As the TMZ video footage of the violent interaction between former Baltimore Ravens player Ray Rice and his then-fiancée Janay gets replayed repeatedly across networks and websites, I have to turn away.
This is not an attempt to avoid the reality that is domestic violence, but honestly, I didn’t need to see the blow-by-blow imagery to understand what had happened. I am left wondering how the bigger issue of domestic violence — in this case, toward women — will be handled moving forward.
The national eye has been reverted back to what the NFL hoped would disappear from the public’s collective consciousness. From the ugliness the security footage shows, however, we may get some resulting positivity.
In trying to understand domestic violence, many people ask the question, “… but, why doesn’t she leave?” Those who have experienced domestic violence firsthand took to Twitter and formed #WhyIStayed, a hashtag for women to publicly open up and share accounts of why they remained in relationships with abusers.
#WhyIStayed I thought what he was doing was completely normal. — Mailiya cai (@maialilo) September 9, 2014
A big part of adult life is being able to acknowledge a situation and admit that you do not know everything. As a man, I understand that the majority of society’s rules are to my advantage, so when something arises that I do not understand, it’s my job to sit and listen.
Friends have personally called and come to me in the aftermath of being physically abused.
When this happens, I typically have two reactions: One is to hurt the abuser and the other is to make sure my friend stays away from the abuser.
In these cases, the abusers weren't great guys, but due to the relationships they had with these women and the kids they shared, the women felt an obligation to work things out.

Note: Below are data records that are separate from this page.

Relaxed structures: C2/c Nb2O5(001) on P63/mmc AgAlO2(11-20)

2 cells of Nb2O5(001) on 1 of AgAlO2(11-20), with [010] along [1-100]; the film is strained by +2.1% and −4.3% in the plane and +1.1% along its normal. The learned potential PET-MAD placed the film on the substrate, for up to three pairs of terminations. DFT then relaxed up to 6 Å on each side of the interface, with the rest of the substrate held and the rest of the film rigid, and the same atoms of each slab alone.

The interface (26 Ag, 26 Al, 28 Nb and 122 O atoms), relaxed in r2SCAN+rVV10:
202
Lattice="4.9696 0 0 0 12.2236 0 0 0 51.2" pbc="T T F"
O 3.514 0.934 6.744
Ag 3.475 3.053 6.681
O 3.511 5.17 6.748
O 1.46 7.045 6.745
Ag 1.503 9.163 6.683
O 1.459 11.281 6.751
Al 0.001 6.108 7.046
Al 0.001 12.221 7.047
Al 2.485 6.11 8.102
Al 2.485 12.222 8.101
Ag 0.902 3.055 8.179
Ag 4.072 9.167 8.178
O 0.892 0.98 8.265
O 0.891 5.129 8.266
O 4.079 7.09 8.264
O 4.079 11.242 8.267
O 3.331 0.947 9.646
Ag 3.35 3.056 9.629
O 3.33 5.163 9.648
O 1.64 7.058 9.646
Ag 1.623 9.167 9.628
O 1.639 11.276 9.647
Al 4.969 0 9.722
Al 4.969 6.112 9.722
Al 2.484 0.001 11.075
O 0.833 0.955 11.111
Ag 0.843 3.057 11.084
O 0.832 5.155 11.111
Al 2.485 6.112 11.076
O 4.137 7.067 11.111
Ag 4.129 9.168 11.084
O 4.136 11.268 11.112
Al 0 0 12.53
O 3.313 0.954 12.53
Ag 3.313 3.056 12.53
O 3.313 5.158 12.53
Al 0 6.112 12.53
O 1.657 7.065 12.53
Ag 1.657 9.168 12.53
O 1.657 11.27 12.53
Al 2.485 0 13.965
O 0.828 0.954 13.965
Ag 0.828 3.056 13.965
O 0.828 5.158 13.965
Al 2.485 6.112 13.965
O 4.141 7.065 13.965
Ag 4.141 9.168 13.965
O 4.141 11.27 13.965
Al 0 0 15.399
O 3.313 0.954 15.399
Ag 3.313 3.056 15.399
O 3.313 5.158 15.399
Al 0 6.112 15.399
O 1.657 7.065 15.399
Ag 1.657 9.168 15.399
O 1.657 11.27 15.399
Al 2.485 0 16.834
O 0.828 0.954 16.834
Ag 0.828 3.056 16.834
O 0.828 5.158 16.834
Al 2.485 6.112 16.834
O 4.141 7.065 16.834
Ag 4.141 9.168 16.834
O 4.141 11.27 16.834
Al 0 0 18.268
O 3.313 0.954 18.268
Ag 3.313 3.056 18.268
O 3.313 5.158 18.268
Al 0 6.112 18.268
O 1.657 7.065 18.268
Ag 1.657 9.168 18.268
O 1.657 11.27 18.268
Al 2.508 0.018 19.709
O 0.855 0.958 19.714
Ag 0.856 3.059 19.74
O 0.814 5.157 19.7
Al 2.465 6.123 19.675
O 4.119 7.065 19.694
Ag 4.131 9.172 19.722
O 4.159 11.281 19.724
O 1.6 7.137 21.039
O 3.38 1.023 21.107
Al 4.938 6.109 21.125
Ag 1.633 9.244 21.133
Al 0.039 0.016 21.153
Ag 3.382 3.114 21.18
O 3.267 5.201 21.168
O 1.702 11.347 21.209
Al 2.385 6.289 22.458
O 4.077 7.069 22.544
Al 2.591 0.189 22.57
O 0.825 5.237 22.555
Ag 4.085 9.229 22.621
O 4.132 11.332 22.579
O 0.916 0.977 22.66
Ag 0.976 3.138 22.654
O 1.75 7.048 23.923
Ag 1.595 9.158 23.912
Al 4.928 0.171 23.996
O 3.36 0.95 24.016
Ag 3.608 3.187 24.016
Al 0.066 6.536 24.01
O 1.11 11.149 24.511
O 4.129 5.34 24.93
O 1.583 3.157 25.046
O 4.494 8.031 25.069
O 0.486 0.712 26.013
O 2.229 9.592 26.134
O 4.228 3.224 26.404
Nb 0.984 2.531 26.59
Nb 3.64 8.423 26.633
Nb 1.119 11.129 26.58
Nb 3.463 5.02 26.735
O 2.716 6.83 26.782
O 4.55 10.329 27.21
O 1.855 4.247 27.418
O 2.491 1.751 27.8
O 0.168 7.888 27.827
O 2.138 11.365 28.075
O 4.538 5.262 28.167
O 2.704 8.865 28.73
O 0.135 2.734 28.771
O 4.315 0.121 29.297
Nb 3.484 1.834 29.315
Nb 1.011 4.482 29.414
O 1.817 6.216 29.447
Nb 1.121 7.958 29.372
Nb 3.538 10.609 29.381
O 2.609 3.551 30.041
O 0.18 9.689 30.016
O 2.003 1.085 30.531
O 4.49 7.251 30.537
O 0.039 4.533 30.928
O 2.578 10.642 30.891
O 4.402 2.074 31.404
O 1.917 8.185 31.404
Nb 1.026 1.151 32.035
Nb 3.51 7.263 32.035
Nb 3.51 3.797 32.112
O 2.75 5.529 32.072
Nb 1.026 9.909 32.112
O 0.265 11.641 32.072
O 1.919 2.871 32.742
O 4.404 8.983 32.742
O 2.559 0.431 33.233
O 0.074 6.543 33.233
O 4.481 3.827 33.621
O 1.996 9.939 33.621
O 0.15 1.388 34.114
O 2.635 7.5 34.114
Nb 3.53 0.462 34.742
Nb 1.045 6.574 34.742
Nb 1.046 3.108 34.82
O 1.806 4.839 34.78
Nb 3.531 9.22 34.82
O 4.29 10.951 34.78
O 2.635 2.18 35.45
O 0.15 8.292 35.45
O 4.479 5.855 35.939
O 1.995 11.966 35.939
O 0.072 3.14 36.328
O 2.557 9.252 36.328
O 4.402 0.695 36.819
O 1.917 6.807 36.819
Nb 3.51 5.885 37.45
Nb 1.026 11.997 37.45
Nb 3.51 2.418 37.527
O 2.75 4.15 37.488
Nb 1.026 8.53 37.527
O 0.265 10.262 37.488
O 1.919 1.493 38.157
O 4.404 7.604 38.157
O 0.074 5.164 38.648
O 2.559 11.276 38.648
O 4.471 2.421 39.05
O 1.987 8.532 39.05
O 2.636 6.103 39.536
O 0.151 12.215 39.536
Nb 1.036 5.217 40.145
Nb 3.521 11.329 40.145
Nb 1.027 1.723 40.282
O 1.785 3.442 40.255
Nb 3.512 7.834 40.282
O 4.269 9.554 40.255
O 2.603 0.767 40.876
O 0.118 6.878 40.876
O 4.448 4.33 41.249
O 1.963 10.442 41.249
O 0.132 1.678 41.862
O 2.617 7.79 41.862
O 1.903 5.347 42.201
O 4.388 11.459 42.201
Nb 3.532 4.591 42.744
Nb 1.047 10.703 42.744
Nb 3.66 0.97 43.174
Nb 1.175 7.082 43.174
O 3.164 2.863 43.432
O 0.679 8.975 43.432
O 4.616 5.867 43.586
O 2.131 11.979 43.586
O 4.592 0.687 44.567
O 2.107 6.799 44.567

The strained slab of C2/c Nb2O5(001) alone (28 Nb and 70 O atoms), relaxed in r2SCAN+rVV10:
98
Lattice="4.9696 0 0 0 12.2236 0 0 0 33.6" pbc="T T F"
O 2.149 2.982 7.059
O 4.633 9.092 7.058
O 4.629 3.848 8.027
O 2.144 9.959 8.027
O 0.723 0.747 8.164
O 3.207 6.858 8.164
Nb 1.187 2.645 8.419
Nb 3.671 8.756 8.419
Nb 3.537 5.124 8.849
Nb 1.052 11.236 8.849
O 1.904 4.38 9.417
O 4.389 10.492 9.416
O 2.633 1.939 9.738
O 0.148 8.051 9.737
O 4.465 5.399 10.339
O 1.98 11.511 10.339
O 0.135 2.857 10.74
O 2.619 8.969 10.74
O 4.297 0.17 11.336
Nb 3.533 1.896 11.312
O 1.812 6.282 11.336
Nb 1.048 8.008 11.312
Nb 1.047 4.522 11.459
Nb 3.532 10.633 11.459
O 2.65 3.622 12.058
O 0.165 9.734 12.058
O 2.007 1.183 12.53
O 4.492 7.295 12.53
O 0.1 4.585 12.979
O 2.585 10.697 12.979
O 4.413 2.11 13.416
O 1.928 8.222 13.416
Nb 1.037 1.188 14.047
Nb 3.521 7.3 14.047
Nb 3.521 3.833 14.124
O 2.76 5.566 14.084
Nb 1.036 9.945 14.124
O 0.276 11.677 14.084
O 1.93 2.908 14.754
O 4.415 9.02 14.754
O 2.57 0.468 15.245
O 0.085 6.58 15.245
O 4.491 3.863 15.633
O 2.007 9.975 15.633
O 0.161 1.425 16.126
O 2.646 7.537 16.126
Nb 3.541 0.499 16.754
Nb 1.057 3.145 16.832
O 1.816 4.876 16.792
Nb 1.056 6.61 16.754
Nb 3.542 9.256 16.832
O 4.301 10.987 16.792
O 2.646 2.216 17.462
O 0.161 8.328 17.462
O 4.49 5.891 17.951
O 2.006 12.003 17.951
O 0.083 3.177 18.34
O 2.567 9.288 18.34
O 4.413 0.732 18.832
O 1.928 6.844 18.832
Nb 3.521 2.455 19.539
O 2.76 4.187 19.5
Nb 3.521 5.921 19.462
Nb 1.036 8.567 19.539
O 0.276 10.299 19.5
Nb 1.037 12.033 19.462
O 1.93 1.529 20.169
O 4.415 7.641 20.169
O 0.085 5.201 20.66
O 2.57 11.313 20.66
O 4.482 2.457 21.062
O 1.997 8.569 21.062
O 0.162 0.028 21.548
O 2.647 6.14 21.548
Nb 1.047 5.253 22.157
Nb 3.532 11.365 22.157
Nb 1.038 1.759 22.294
O 1.796 3.479 22.267
Nb 3.523 7.871 22.294
O 4.28 9.591 22.267
O 2.614 0.803 22.888
O 0.129 6.915 22.888
O 4.458 4.367 23.261
O 1.974 10.479 23.261
O 0.143 1.715 23.874
O 2.627 7.827 23.874
O 1.914 5.384 24.213
O 4.399 11.495 24.213
Nb 3.543 4.628 24.756
Nb 1.058 10.739 24.756
Nb 3.671 1.007 25.186
Nb 1.186 7.118 25.186
O 3.175 2.9 25.444
O 0.69 9.012 25.444
O 4.627 5.903 25.598
O 2.142 12.015 25.598
O 4.603 0.723 26.579
O 2.118 6.835 26.579

Relaxed point defects in TiVB2C (R-3m)

Each is one defect in a periodic cell, named by the atoms that it adds and removes. Nearby atoms may have rearranged, and its site needn't be the most stable one. Unless it was free, the lattice is the bulk crystal's, which may come from another functional.

Cu in place of one C atom (B96C47CuTi48V48), relaxed in r2SCAN:
240
Lattice="-8.9891 5.1903 0.0001 17.9782 0 0 0 1.7297 -22.3176" pbc="T T T"
B -1.496 2.596 -20.713
B 1.498 2.596 -20.713
B 4.494 2.596 -20.716
B 7.492 2.593 -20.716
B 10.488 2.593 -20.716
B 13.487 2.596 -20.716
B -2.993 3.461 -20.712
B 0.001 3.46 -20.699
B 2.995 3.461 -20.712
B 5.994 3.46 -20.715
B 8.99 3.459 -20.715
B 11.987 3.46 -20.715
B -5.993 5.192 -20.716
B -2.994 5.19 -20.716
B 0.001 5.189 -20.713
B 2.996 5.19 -20.716
B 5.995 5.192 -20.716
B 8.99 5.192 -20.716
B -7.492 6.056 -20.712
B -4.494 6.055 -20.715
B -1.497 6.053 -20.712
B 1.499 6.053 -20.712
B 4.496 6.055 -20.715
B 7.494 6.056 -20.712
Ti 0.001 1.732 -19.078
Ti 2.996 1.731 -19.093
Ti 5.989 1.734 -19.098
Ti 8.99 1.729 -19.093
Ti 11.991 1.734 -19.098
Ti 14.984 1.731 -19.093
Ti -4.499 4.327 -19.098
Ti -1.495 4.323 -19.078
Ti 1.497 4.323 -19.078
Ti 4.501 4.327 -19.098
Ti 7.491 4.319 -19.098
Ti 10.49 4.319 -19.098
B -1.5 2.593 -17.475
B 1.502 2.593 -17.475
B 4.501 2.596 -17.505
B 7.489 2.599 -17.505
B 10.492 2.599 -17.505
B 13.479 2.596 -17.505
B 8.99 3.448 -17.523
B -3.01 3.461 -17.532
B 3.012 3.461 -17.532
B 5.994 3.46 -17.509
B 11.987 3.46 -17.509
B -5.99 5.185 -17.505
B -3.013 5.2 -17.524
B 0.001 5.194 -17.475
B 3.015 5.2 -17.524
B 5.992 5.185 -17.505
B 8.99 5.17 -17.524
B -7.484 6.042 -17.532
B 7.486 6.042 -17.532
B -4.504 6.061 -17.523
B -1.506 6.067 -17.532
B 1.508 6.067 -17.532
B 4.506 6.061 -17.523
B 0.001 3.46 -17.362
V 0.001 1.492 -15.997
V -1.702 4.443 -15.997
V 1.704 4.443 -15.997
V 2.989 1.735 -15.896
V 5.981 1.719 -15.905
V 8.99 1.723 -15.896
V 11.999 1.719 -15.905
V 14.991 1.735 -15.896
V -4.492 4.341 -15.906
V 4.494 4.341 -15.906
V 7.506 4.319 -15.906
V 10.475 4.319 -15.906
Cu 0.001 3.46 -14.867
C -2.998 3.461 -14.778
C 2.999 3.461 -14.778
C 5.993 3.46 -14.8
C 8.99 3.457 -14.786
C 11.987 3.46 -14.8
C -7.489 6.054 -14.778
C -4.497 6.057 -14.786
C -1.499 6.057 -14.778
C 1.501 6.057 -14.778
C 4.499 6.057 -14.787
C 7.491 6.054 -14.778
V 4.506 2.595 -13.623
V 7.486 2.607 -13.621
V 10.494 2.607 -13.621
V 13.474 2.595 -13.623
V -5.985 5.182 -13.622
V -2.982 5.182 -13.621
V 2.984 5.182 -13.621
V 5.987 5.182 -13.622
V 8.99 5.206 -13.621
V -1.649 2.51 -13.506
V 1.651 2.51 -13.506
V 0.001 5.367 -13.507
C 0.001 1.731 -12.42
C 3.023 1.716 -12.391
C 5.995 1.735 -12.414
C 11.985 1.735 -12.414
C 14.957 1.716 -12.391
C 8.99 1.76 -12.391
C -4.497 4.322 -12.414
C -1.497 4.326 -12.419
C 1.499 4.326 -12.419
C 4.499 4.322 -12.414
C 7.487 4.325 -12.415
C 10.493 4.325 -12.415
Ti 4.493 0.868 -11.155
Ti 13.488 0.868 -11.155
Ti 0.001 3.461 -11.191
Ti 5.993 3.461 -11.153
Ti 8.99 3.458 -11.155
Ti 11.987 3.461 -11.153
Ti -2.996 3.47 -11.135
Ti 2.998 3.47 -11.135
Ti -7.497 6.051 -11.135
Ti -1.505 6.052 -11.135
Ti 1.507 6.052 -11.135
Ti 7.499 6.051 -11.135
C -1.495 2.597 -9.875
C 1.497 2.597 -9.875
C 4.501 2.594 -9.877
C 7.49 2.601 -9.877
C 10.49 2.601 -9.877
C 13.479 2.594 -9.877
C -5.988 5.188 -9.877
C -2.991 5.189 -9.873
C 0.001 5.189 -9.874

For years, this has held me in a state of confusion. It logically doesn’t compute and still doesn’t. It may never make sense to me, but as these women using the hashtag to present the situations they endured and open up old wounds for public viewing, I owe it to them to listen.
I will listen, not in an attempt to debate their truths, but so I can let them know that they are being heard.
Many of the tales they have shared thus far have a common denominator of having no outlet -- no one to whom they could turn to hear them.
Every issue can’t be handled via muscle and force. Many of the women to whom I've spoken express the desire, not the need, to be heard and to not have their feelings brushed aside and treated as disposable.
So many play the blame game in circumstances of domestic abuse as they search for ways to rationalize and justify the abuse. Many men search for a means to connect the violence with a trigger that the woman must have pulled.
It’s always easier to cast blame rather than accept that you are the person who deserves the finger pointed in your direction.